### YOUR INSTRUCTIONS
Keep only the lines from the top of the listing through the one with "MnZnCd2In3 (space group", and reproduce them unaltered.

### RECORD EXCERPTS
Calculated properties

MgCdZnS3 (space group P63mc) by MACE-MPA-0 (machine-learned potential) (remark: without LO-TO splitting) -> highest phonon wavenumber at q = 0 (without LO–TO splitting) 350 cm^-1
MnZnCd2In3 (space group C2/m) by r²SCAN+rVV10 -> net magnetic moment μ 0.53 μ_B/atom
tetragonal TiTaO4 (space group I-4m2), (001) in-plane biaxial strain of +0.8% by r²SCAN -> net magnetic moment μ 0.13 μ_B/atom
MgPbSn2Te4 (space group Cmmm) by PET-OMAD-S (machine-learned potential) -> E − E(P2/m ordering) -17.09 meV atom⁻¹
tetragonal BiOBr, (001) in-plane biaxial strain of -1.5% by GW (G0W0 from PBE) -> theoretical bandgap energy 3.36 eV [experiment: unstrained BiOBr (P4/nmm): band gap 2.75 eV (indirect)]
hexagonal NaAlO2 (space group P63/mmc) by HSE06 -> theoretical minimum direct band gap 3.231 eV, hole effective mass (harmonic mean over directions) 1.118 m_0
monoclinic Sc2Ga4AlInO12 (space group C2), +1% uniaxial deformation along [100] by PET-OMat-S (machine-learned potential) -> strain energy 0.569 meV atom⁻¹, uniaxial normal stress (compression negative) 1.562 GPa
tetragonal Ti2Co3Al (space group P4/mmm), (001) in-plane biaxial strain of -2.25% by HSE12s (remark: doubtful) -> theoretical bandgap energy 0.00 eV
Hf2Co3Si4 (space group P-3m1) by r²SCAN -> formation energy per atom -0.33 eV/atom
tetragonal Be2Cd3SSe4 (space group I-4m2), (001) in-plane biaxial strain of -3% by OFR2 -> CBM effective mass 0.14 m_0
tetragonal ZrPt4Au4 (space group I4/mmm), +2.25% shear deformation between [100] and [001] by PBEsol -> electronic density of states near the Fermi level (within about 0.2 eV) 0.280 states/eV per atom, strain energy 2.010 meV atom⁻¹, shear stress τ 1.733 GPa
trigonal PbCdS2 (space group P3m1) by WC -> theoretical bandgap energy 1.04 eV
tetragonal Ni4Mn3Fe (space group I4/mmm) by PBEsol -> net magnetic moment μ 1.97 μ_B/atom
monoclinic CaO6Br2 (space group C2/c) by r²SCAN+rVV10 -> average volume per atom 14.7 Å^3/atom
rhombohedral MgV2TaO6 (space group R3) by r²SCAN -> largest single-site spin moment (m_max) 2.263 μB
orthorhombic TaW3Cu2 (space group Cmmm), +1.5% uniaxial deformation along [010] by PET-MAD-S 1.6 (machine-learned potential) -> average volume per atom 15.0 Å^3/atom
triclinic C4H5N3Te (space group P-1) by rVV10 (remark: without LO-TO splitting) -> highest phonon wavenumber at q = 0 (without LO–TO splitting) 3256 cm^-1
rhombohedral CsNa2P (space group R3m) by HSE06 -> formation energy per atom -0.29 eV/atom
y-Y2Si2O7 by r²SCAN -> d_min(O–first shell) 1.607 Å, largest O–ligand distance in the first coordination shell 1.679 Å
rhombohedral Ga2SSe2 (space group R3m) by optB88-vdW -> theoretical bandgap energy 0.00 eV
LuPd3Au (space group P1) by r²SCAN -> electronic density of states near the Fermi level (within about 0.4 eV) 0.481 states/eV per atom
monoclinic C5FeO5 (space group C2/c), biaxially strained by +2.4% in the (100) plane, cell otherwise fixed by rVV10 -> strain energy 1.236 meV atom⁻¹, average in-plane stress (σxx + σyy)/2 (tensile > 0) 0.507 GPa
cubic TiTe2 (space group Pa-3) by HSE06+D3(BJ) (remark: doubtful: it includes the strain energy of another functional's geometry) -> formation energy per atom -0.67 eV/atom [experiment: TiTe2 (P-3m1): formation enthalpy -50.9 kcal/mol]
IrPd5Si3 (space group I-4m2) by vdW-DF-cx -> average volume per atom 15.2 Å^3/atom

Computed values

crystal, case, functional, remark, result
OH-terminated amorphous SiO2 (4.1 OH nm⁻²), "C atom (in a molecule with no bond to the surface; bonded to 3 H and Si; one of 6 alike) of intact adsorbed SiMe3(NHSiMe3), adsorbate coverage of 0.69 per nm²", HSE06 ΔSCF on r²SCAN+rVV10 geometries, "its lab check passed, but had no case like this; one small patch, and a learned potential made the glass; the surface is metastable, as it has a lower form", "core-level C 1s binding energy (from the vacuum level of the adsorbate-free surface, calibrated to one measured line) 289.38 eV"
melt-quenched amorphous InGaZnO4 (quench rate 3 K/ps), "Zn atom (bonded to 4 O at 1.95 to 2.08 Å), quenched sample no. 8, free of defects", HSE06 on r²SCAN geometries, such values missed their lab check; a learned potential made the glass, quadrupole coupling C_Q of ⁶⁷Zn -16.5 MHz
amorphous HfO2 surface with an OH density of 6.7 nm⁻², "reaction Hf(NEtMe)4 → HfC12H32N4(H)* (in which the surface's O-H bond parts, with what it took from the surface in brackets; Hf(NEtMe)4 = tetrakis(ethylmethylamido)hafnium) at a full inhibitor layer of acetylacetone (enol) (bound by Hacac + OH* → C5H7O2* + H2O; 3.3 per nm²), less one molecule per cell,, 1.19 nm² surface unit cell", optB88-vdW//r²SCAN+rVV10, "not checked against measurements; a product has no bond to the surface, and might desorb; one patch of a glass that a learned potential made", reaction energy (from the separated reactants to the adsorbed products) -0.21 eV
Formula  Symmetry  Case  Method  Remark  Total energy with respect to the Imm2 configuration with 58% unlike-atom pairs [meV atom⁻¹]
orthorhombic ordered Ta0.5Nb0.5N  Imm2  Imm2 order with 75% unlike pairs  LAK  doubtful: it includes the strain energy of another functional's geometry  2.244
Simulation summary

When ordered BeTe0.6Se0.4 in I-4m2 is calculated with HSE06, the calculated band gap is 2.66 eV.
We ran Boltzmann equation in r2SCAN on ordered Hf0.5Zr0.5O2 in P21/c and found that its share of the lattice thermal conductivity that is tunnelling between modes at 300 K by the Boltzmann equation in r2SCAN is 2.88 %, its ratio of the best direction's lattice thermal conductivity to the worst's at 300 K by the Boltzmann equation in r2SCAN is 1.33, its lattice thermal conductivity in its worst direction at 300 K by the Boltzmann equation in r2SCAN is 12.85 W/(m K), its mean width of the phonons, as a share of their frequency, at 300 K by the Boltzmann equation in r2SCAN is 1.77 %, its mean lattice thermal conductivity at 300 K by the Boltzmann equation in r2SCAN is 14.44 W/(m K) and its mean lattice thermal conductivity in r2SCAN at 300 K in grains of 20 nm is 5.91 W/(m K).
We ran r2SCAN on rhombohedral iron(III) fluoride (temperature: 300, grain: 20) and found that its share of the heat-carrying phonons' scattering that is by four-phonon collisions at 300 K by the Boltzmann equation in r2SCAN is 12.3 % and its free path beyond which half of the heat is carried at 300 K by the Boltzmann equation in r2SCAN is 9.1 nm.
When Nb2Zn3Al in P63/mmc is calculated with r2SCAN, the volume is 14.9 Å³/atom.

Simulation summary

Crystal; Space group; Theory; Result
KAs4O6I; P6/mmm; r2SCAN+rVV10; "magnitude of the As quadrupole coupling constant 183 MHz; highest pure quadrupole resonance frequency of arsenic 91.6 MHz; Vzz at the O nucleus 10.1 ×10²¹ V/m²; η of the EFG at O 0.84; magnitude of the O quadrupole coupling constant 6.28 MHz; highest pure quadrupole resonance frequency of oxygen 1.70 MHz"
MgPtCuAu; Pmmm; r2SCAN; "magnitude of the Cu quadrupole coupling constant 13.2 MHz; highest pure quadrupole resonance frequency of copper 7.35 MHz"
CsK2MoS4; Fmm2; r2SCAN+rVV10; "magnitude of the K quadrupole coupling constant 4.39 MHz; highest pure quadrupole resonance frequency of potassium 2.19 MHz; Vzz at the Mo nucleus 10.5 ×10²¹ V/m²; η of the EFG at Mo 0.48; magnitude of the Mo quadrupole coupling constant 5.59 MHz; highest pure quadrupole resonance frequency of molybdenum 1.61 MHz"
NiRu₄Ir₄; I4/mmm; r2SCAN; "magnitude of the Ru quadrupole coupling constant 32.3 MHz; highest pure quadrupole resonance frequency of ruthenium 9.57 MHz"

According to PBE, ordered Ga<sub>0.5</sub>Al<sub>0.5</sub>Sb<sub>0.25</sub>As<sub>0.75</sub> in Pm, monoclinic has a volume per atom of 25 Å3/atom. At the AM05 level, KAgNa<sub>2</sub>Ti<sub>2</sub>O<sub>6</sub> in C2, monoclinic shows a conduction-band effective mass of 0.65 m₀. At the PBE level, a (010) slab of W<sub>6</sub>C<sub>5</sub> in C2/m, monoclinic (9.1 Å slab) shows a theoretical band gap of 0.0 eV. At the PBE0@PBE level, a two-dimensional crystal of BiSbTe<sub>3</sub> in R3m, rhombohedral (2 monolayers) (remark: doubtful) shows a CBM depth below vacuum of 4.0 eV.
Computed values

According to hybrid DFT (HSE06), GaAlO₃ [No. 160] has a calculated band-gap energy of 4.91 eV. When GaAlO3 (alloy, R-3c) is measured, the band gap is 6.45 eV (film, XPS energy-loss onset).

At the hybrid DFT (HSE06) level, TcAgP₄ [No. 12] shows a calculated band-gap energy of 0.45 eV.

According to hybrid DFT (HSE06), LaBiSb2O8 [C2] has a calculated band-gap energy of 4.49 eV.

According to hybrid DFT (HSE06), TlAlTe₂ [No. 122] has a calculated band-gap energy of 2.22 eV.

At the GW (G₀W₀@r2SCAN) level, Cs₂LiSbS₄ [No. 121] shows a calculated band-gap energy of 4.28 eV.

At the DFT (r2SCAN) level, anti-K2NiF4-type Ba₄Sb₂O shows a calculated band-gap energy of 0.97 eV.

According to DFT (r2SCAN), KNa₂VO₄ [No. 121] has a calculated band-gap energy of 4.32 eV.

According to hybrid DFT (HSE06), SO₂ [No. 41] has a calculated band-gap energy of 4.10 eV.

### EXERCISE SOLUTION
Calculated properties

MgCdZnS3 (space group P63mc) by MACE-MPA-0 (machine-learned potential) (remark: without LO-TO splitting) -> highest phonon wavenumber at q = 0 (without LO–TO splitting) 350 cm^-1
MnZnCd2In3 (space group C2/m) by r²SCAN+rVV10 -> net magnetic moment μ 0.53 μ_B/atom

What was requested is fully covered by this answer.